The nasty thing about angle measurements is the fact that they roll over. That is to say if you add 10 degrees to 355 degrees you get 365, but what you really want is 5. So after every addition or subtraction you need to normalize the angle. By this I mean if the new angle is above 360.0, subtract 360 and if it less than 0.0 add 360.0.

If you are adding or subtracting one angle from another angle, then this pseudo code works:

if (ang > 360) {
ang -= 360
} else if (ang < 0.0) {
ang += 360
}

Of course if you want to use radians (and you should) then replace the 360.0 with 2*PI.

Now if you add up a bunch of angles, then the above code does not work. Assume you want 350+350+350. This gives you 1050. Normalize this with the above and you only subtract 360 from 1050 to get 690. This is still not a ‘legal angle’. You may be tempted to put the above pseudo code in a loop till such time as the angle is between 0 and 360, but from experience I would suggest against this.
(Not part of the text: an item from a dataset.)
Calculated properties

When Sc substituting for In (site 1 of 2) in In3Te4 (R-3m) (16.7% Sc) is calculated with rVV10, the density of states within about 0.4 eV of the Fermi level is 0.369 states/eV per atom. We ran r2SCAN on the Rb2PoBr6 (1 1 1) surface (Fm-3m, No. 225) (18.7 Å slab) and found that its electron affinity is 3.81 eV. We ran r2SCAN on Pd on the Ga site (PdGa) in chalcopyrite GaCuTe2 (I-42d, No. 122) (site fraction 1/10) and found that its lattice constant a is 5.992 Å, its lattice constant c is 12.11 Å, its mean distance from the doped site to its 4 nearest neighbours is 2.617 Å and its change in volume per atom is -0.526 %. When ordered NiGa0.8Al0.2 (P4/mmm, No. 123) is calculated with MACE-MPA-0 (machine-learned potential), the shear modulus (Hill average) is 41.92 GPa, the Young's modulus (Hill average) is 115.5 GPa, the elastic constant C11 is 176.8 GPa, the elastic constant C12 is 150.1 GPa, the elastic constant C13 is 147.1 GPa and the elastic constant C33 is 178.3 GPa. When a neutral Zn vacancy (VZn) (site 1 of 3) in Zn3Mg2S4Se (Imm2, No. 44) (30-atom simulation cell) is calculated with r2SCAN, the net spin moment of the cell is 2 μB and the largest spin moment on one atom is 0.313 μB. We ran PBEsol+DMFT on the Fe2ScYCGe2 (0 1 0) surface (Cm, No. 8) (3.9 Å slab) and found that its largest lasting moment of a d shell in the paramagnet is 0.481 μB, its largest instantaneous moment of a d shell is 1.826 μB and its mass enhancement of the quasiparticles is 1.310. We ran HSE06 on Pb3SnSe2Te2 (Cm) and found that its calculated band gap is 0.80 eV. When Ag on the Pt site (AgPt) in PtSr2H4 (I4/mmm, No. 139) (site fraction 1/5) is calculated with r²SCAN+rVV10, the substitution energy is 1.72 eV.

Years ago I did just this, but an error in the code caused the angle to approach infinity. What to guess how long it takes to normalize an absurdly large angle by iteratively subtracting 360 degrees at a time?

You may also be tempted to do some fancy modulo arithmetic to normalize the angle, but I also suggest against that. In the spirit of finding bugs as fast as possible, if you add 4 angles together, you should call the normalize routine 4 times (or pass in an argument for a fixed number of iterations). One the normalization is done, add an ASSERT to the code to check for 0-360.

Now the above assumed you were interested in angles in the range of 0 to 360. This is great for bearings and azimuths. But there are many other angles that are best measured in the range of -180 to +180. For these I have a different normalization routine. I have taken to calling the 0-360 angles Full Circle Angles (FCA) and the -180-+180 angles Half Circle Angles (HCA). Therefore I have an angles library that allows me to add subtract, and perform other operations on FCA, HCA, and a mixture of these angles.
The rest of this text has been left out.